Once you reach the line containing "At the optB88-vdW//rev-vdW-DF2 level, H$_2$" in the data below, restate each line word for word up to and including the one containing "At the HSE06-D3//r²SCAN+rVV10".

[PROVIDED RECORDS]

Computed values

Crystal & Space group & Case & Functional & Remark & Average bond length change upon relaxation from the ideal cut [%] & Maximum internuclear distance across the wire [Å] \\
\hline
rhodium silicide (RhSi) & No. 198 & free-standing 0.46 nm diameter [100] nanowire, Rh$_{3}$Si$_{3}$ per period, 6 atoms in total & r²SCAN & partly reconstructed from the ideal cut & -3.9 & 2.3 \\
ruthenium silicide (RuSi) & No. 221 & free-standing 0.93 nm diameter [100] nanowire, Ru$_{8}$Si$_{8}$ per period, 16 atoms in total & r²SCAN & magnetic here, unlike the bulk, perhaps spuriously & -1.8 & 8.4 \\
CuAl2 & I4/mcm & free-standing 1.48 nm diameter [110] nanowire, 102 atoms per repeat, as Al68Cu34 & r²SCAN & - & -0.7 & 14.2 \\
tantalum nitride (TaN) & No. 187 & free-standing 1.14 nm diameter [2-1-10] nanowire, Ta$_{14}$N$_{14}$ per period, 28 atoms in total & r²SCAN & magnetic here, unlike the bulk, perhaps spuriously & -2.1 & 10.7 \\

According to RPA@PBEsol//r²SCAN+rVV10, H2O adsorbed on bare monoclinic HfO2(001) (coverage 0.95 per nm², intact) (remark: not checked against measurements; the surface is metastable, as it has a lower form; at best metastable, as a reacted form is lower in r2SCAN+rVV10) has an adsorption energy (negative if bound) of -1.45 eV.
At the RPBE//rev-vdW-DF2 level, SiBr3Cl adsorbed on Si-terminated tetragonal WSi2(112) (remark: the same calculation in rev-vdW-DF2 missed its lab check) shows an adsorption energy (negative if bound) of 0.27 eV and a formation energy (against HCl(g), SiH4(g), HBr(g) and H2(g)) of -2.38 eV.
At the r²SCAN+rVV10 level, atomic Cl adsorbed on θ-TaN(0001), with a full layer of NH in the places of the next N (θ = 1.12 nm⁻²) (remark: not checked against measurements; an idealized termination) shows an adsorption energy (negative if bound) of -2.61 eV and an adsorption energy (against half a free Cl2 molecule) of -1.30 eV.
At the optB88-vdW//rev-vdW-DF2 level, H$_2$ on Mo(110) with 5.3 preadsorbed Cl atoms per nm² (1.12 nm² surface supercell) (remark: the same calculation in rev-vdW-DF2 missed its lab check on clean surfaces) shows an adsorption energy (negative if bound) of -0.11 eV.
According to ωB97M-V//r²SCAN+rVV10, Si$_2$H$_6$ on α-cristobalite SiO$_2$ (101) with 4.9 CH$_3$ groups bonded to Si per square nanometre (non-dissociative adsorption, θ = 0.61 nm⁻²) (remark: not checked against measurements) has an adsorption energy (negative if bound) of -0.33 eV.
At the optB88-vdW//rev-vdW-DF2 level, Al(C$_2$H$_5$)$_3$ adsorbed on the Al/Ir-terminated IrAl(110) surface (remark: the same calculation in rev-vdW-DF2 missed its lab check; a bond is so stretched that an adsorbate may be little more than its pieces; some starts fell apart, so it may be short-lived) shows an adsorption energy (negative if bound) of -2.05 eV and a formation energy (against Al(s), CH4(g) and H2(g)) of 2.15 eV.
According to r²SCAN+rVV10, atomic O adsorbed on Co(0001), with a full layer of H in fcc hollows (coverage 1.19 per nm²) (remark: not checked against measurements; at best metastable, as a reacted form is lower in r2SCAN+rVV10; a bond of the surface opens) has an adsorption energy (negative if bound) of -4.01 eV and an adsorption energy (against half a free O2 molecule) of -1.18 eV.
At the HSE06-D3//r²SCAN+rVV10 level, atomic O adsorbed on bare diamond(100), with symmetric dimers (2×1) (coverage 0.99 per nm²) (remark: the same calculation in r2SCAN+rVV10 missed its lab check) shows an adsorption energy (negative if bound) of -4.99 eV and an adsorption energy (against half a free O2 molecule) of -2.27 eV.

[/PROVIDED RECORDS]
[PROVIDED RECORDS]

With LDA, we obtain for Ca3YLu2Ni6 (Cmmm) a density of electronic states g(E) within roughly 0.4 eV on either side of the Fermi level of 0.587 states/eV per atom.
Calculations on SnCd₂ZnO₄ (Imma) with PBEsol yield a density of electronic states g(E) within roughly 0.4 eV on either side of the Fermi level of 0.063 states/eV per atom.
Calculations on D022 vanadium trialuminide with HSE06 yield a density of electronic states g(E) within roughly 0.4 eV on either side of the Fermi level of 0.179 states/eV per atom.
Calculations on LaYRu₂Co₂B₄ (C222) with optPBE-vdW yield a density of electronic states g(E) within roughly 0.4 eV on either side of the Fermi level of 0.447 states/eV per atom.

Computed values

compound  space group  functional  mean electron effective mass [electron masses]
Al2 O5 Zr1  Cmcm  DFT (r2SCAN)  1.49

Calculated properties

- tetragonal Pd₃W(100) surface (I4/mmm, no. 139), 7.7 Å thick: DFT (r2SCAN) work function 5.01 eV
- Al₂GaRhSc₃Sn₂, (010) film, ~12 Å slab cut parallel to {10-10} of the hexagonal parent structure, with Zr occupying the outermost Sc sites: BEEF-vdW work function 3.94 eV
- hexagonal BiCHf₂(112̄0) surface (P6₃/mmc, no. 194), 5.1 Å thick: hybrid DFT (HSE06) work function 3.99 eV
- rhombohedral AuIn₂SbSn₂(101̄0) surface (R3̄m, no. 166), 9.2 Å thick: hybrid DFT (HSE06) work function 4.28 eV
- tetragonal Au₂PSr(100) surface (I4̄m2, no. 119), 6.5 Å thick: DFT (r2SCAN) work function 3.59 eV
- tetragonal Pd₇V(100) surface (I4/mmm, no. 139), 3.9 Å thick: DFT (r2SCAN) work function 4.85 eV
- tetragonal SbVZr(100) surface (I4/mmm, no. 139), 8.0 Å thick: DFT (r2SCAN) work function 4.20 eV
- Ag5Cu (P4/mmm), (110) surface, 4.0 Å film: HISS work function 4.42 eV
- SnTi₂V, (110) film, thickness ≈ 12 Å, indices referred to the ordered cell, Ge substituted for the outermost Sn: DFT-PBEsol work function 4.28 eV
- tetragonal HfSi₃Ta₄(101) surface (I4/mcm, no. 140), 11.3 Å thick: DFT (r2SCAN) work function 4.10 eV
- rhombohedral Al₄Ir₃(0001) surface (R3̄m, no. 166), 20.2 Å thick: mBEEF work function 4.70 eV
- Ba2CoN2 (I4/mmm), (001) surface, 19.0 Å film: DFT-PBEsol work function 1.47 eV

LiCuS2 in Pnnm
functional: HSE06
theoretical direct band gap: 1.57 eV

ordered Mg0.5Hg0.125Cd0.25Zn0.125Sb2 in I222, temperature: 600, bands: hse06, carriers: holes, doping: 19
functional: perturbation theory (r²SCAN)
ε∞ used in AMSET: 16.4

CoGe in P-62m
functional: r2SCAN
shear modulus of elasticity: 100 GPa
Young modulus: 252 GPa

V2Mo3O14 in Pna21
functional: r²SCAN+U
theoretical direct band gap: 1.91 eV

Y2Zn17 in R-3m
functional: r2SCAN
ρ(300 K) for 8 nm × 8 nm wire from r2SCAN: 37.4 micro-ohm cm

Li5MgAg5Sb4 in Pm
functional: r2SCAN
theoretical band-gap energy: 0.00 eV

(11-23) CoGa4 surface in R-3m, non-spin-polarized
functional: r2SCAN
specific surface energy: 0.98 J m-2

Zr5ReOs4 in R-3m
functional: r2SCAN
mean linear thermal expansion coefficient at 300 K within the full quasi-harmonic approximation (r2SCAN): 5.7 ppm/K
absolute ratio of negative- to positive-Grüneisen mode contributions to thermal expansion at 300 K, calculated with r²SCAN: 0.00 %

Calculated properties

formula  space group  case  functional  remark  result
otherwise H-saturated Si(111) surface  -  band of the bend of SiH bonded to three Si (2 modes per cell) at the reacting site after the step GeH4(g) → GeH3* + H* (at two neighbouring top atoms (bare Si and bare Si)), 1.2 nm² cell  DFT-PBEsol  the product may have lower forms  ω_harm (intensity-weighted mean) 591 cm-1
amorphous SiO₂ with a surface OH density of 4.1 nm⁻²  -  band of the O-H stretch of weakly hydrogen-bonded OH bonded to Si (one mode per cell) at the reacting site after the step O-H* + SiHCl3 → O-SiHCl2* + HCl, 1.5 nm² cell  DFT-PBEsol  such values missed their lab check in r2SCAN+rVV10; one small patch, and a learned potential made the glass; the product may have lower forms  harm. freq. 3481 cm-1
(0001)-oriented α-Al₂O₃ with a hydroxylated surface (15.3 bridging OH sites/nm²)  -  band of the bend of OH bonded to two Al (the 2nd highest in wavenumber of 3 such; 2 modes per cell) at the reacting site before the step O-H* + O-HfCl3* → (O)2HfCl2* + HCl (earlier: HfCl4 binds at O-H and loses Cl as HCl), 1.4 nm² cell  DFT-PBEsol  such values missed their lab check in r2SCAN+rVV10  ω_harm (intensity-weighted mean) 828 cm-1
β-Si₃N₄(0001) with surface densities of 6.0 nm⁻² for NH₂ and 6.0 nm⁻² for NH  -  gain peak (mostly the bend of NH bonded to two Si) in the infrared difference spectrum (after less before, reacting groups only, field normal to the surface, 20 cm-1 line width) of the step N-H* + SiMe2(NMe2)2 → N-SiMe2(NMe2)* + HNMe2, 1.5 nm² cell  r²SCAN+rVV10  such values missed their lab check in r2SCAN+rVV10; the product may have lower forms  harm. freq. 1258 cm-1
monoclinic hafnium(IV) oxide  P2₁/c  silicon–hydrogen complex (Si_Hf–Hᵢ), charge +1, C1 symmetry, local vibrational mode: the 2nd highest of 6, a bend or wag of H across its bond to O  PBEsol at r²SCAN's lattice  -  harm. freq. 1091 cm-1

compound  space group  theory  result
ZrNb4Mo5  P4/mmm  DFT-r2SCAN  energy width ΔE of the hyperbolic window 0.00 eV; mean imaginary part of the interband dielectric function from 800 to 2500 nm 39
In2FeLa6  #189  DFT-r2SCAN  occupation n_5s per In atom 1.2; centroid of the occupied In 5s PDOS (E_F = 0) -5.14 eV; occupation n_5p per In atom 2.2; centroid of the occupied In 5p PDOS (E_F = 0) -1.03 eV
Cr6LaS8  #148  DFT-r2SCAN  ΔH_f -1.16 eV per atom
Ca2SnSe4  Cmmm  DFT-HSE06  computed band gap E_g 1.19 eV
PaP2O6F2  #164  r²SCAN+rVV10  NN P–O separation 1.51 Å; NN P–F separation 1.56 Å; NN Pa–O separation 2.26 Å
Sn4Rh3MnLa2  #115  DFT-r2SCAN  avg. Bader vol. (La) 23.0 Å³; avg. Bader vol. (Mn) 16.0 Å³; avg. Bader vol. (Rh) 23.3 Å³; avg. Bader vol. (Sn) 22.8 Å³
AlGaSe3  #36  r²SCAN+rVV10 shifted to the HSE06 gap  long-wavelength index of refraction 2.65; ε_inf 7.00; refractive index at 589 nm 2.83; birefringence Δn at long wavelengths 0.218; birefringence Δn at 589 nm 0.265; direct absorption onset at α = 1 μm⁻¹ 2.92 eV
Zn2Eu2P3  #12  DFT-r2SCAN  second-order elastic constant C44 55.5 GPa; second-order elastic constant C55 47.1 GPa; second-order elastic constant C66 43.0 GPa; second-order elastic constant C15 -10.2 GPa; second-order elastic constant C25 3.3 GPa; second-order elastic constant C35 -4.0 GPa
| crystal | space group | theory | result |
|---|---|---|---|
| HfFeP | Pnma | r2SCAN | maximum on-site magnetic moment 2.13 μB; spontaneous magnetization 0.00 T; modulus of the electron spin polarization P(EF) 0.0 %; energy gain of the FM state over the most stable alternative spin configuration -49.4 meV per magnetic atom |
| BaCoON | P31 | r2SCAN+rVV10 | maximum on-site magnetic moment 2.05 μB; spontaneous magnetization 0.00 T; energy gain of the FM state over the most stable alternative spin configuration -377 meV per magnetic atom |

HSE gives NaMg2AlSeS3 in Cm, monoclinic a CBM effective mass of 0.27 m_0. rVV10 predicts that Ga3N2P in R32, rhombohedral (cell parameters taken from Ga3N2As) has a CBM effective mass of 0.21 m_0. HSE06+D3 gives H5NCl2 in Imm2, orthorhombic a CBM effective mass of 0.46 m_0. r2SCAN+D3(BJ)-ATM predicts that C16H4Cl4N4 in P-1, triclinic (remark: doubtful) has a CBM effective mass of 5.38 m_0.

[/PROVIDED RECORDS]
[PROVIDED RECORDS]

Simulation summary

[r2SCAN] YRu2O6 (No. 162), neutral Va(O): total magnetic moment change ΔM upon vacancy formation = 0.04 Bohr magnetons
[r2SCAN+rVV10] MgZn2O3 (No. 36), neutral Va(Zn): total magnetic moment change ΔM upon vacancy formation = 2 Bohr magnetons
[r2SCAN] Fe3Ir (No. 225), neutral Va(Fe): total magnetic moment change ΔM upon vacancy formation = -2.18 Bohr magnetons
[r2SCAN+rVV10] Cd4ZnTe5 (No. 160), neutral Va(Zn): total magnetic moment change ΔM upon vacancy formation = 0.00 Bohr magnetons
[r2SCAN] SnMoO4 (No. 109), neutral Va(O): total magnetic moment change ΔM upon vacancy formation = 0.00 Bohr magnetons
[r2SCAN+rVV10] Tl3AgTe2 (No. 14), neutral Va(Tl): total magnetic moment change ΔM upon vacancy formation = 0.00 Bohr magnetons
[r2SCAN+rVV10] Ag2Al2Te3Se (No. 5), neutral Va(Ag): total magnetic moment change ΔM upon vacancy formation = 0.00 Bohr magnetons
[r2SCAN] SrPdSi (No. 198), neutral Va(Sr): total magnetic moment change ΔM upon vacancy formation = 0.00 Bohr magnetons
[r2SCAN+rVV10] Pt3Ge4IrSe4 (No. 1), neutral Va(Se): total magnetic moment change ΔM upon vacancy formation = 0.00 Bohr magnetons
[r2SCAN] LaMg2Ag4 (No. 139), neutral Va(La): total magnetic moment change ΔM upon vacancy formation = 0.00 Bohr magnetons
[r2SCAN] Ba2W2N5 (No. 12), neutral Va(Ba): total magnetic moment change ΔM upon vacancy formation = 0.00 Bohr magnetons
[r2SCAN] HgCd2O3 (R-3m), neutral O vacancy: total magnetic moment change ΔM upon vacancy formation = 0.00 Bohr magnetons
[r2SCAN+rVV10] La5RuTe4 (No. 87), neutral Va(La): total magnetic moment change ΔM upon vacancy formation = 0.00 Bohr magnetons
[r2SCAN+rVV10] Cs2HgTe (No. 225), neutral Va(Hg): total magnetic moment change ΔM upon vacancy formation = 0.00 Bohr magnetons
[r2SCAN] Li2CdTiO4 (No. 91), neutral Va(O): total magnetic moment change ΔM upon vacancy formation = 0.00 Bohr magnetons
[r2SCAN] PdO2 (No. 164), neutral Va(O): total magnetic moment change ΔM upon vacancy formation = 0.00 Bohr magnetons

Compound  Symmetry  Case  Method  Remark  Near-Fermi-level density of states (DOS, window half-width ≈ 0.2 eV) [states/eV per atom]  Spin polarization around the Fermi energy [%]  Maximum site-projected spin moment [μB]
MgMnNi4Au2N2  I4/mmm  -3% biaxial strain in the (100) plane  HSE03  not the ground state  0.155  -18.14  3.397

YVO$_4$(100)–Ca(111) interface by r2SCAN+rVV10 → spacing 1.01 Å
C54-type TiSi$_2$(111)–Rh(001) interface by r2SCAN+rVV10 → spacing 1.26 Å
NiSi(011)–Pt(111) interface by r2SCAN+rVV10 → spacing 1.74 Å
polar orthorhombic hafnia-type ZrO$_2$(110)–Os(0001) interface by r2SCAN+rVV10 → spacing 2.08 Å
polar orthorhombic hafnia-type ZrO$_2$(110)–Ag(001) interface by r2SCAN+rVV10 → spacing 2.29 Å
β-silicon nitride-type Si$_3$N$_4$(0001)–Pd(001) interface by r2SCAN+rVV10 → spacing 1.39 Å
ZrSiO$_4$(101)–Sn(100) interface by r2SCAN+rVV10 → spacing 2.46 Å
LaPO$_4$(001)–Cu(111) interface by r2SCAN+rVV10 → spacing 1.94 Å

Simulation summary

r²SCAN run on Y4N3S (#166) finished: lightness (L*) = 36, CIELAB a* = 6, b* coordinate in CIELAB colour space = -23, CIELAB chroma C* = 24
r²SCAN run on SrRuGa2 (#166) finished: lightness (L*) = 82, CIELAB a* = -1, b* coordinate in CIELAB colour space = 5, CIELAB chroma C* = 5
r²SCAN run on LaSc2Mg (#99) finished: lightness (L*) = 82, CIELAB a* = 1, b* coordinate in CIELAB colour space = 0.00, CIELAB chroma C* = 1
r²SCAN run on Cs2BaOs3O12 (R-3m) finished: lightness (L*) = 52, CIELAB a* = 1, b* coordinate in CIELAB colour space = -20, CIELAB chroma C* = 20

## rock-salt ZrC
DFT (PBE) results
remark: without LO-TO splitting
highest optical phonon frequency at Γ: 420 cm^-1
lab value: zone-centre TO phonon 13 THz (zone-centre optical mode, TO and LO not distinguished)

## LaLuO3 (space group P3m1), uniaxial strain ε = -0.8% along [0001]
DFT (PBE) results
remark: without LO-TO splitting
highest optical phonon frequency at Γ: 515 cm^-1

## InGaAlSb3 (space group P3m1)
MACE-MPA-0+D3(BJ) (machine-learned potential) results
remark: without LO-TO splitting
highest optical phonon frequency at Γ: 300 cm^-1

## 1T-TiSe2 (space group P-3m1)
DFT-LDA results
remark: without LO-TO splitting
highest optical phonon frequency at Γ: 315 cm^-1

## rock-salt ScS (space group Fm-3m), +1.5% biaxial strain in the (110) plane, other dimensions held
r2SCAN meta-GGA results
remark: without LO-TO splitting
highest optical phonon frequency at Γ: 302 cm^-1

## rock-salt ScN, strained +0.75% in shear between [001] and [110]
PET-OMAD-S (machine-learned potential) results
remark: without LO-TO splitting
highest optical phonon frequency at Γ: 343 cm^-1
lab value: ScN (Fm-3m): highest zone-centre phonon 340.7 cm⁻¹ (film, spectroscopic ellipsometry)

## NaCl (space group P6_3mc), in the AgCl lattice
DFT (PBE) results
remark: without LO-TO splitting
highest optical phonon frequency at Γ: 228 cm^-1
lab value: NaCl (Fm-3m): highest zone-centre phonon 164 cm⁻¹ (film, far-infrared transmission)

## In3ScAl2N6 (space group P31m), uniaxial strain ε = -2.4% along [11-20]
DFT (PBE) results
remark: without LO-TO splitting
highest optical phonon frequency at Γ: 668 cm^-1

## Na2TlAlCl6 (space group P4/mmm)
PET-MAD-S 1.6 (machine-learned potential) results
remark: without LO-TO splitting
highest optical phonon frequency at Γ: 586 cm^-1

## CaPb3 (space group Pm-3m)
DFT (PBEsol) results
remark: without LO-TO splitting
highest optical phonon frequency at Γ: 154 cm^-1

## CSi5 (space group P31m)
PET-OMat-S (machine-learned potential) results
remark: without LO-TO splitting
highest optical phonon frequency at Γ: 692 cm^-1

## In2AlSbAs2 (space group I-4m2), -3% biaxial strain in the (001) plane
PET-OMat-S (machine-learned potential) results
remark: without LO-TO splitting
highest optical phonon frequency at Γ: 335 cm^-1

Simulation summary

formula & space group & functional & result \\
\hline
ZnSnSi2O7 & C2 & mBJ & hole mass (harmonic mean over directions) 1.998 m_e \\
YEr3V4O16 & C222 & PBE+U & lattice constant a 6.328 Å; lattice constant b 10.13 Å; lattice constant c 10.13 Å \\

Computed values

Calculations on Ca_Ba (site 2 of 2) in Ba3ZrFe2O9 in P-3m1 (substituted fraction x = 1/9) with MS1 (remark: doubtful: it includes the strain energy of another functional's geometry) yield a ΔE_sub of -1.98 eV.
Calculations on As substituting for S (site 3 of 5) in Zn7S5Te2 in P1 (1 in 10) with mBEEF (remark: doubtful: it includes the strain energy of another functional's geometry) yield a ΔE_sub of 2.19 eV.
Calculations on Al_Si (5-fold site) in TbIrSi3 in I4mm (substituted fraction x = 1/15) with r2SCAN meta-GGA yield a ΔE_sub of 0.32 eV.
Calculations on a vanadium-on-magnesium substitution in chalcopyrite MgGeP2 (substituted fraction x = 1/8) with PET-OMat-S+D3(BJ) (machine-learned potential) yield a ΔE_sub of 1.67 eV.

[/PROVIDED RECORDS]

> RESULT OF THE EXERCISE
At the optB88-vdW//rev-vdW-DF2 level, H$_2$ on Mo(110) with 5.3 preadsorbed Cl atoms per nm² (1.12 nm² surface supercell) (remark: the same calculation in rev-vdW-DF2 missed its lab check on clean surfaces) shows an adsorption energy (negative if bound) of -0.11 eV.
According to ωB97M-V//r²SCAN+rVV10, Si$_2$H$_6$ on α-cristobalite SiO$_2$ (101) with 4.9 CH$_3$ groups bonded to Si per square nanometre (non-dissociative adsorption, θ = 0.61 nm⁻²) (remark: not checked against measurements) has an adsorption energy (negative if bound) of -0.33 eV.
At the optB88-vdW//rev-vdW-DF2 level, Al(C$_2$H$_5$)$_3$ adsorbed on the Al/Ir-terminated IrAl(110) surface (remark: the same calculation in rev-vdW-DF2 missed its lab check; a bond is so stretched that an adsorbate may be little more than its pieces; some starts fell apart, so it may be short-lived) shows an adsorption energy (negative if bound) of -2.05 eV and a formation energy (against Al(s), CH4(g) and H2(g)) of 2.15 eV.
According to r²SCAN+rVV10, atomic O adsorbed on Co(0001), with a full layer of H in fcc hollows (coverage 1.19 per nm²) (remark: not checked against measurements; at best metastable, as a reacted form is lower in r2SCAN+rVV10; a bond of the surface opens) has an adsorption energy (negative if bound) of -4.01 eV and an adsorption energy (against half a free O2 molecule) of -1.18 eV.
At the HSE06-D3//r²SCAN+rVV10 level, atomic O adsorbed on bare diamond(100), with symmetric dimers (2×1) (coverage 0.99 per nm²) (remark: the same calculation in r2SCAN+rVV10 missed its lab check) shows an adsorption energy (negative if bound) of -4.99 eV and an adsorption energy (against half a free O2 molecule) of -2.27 eV.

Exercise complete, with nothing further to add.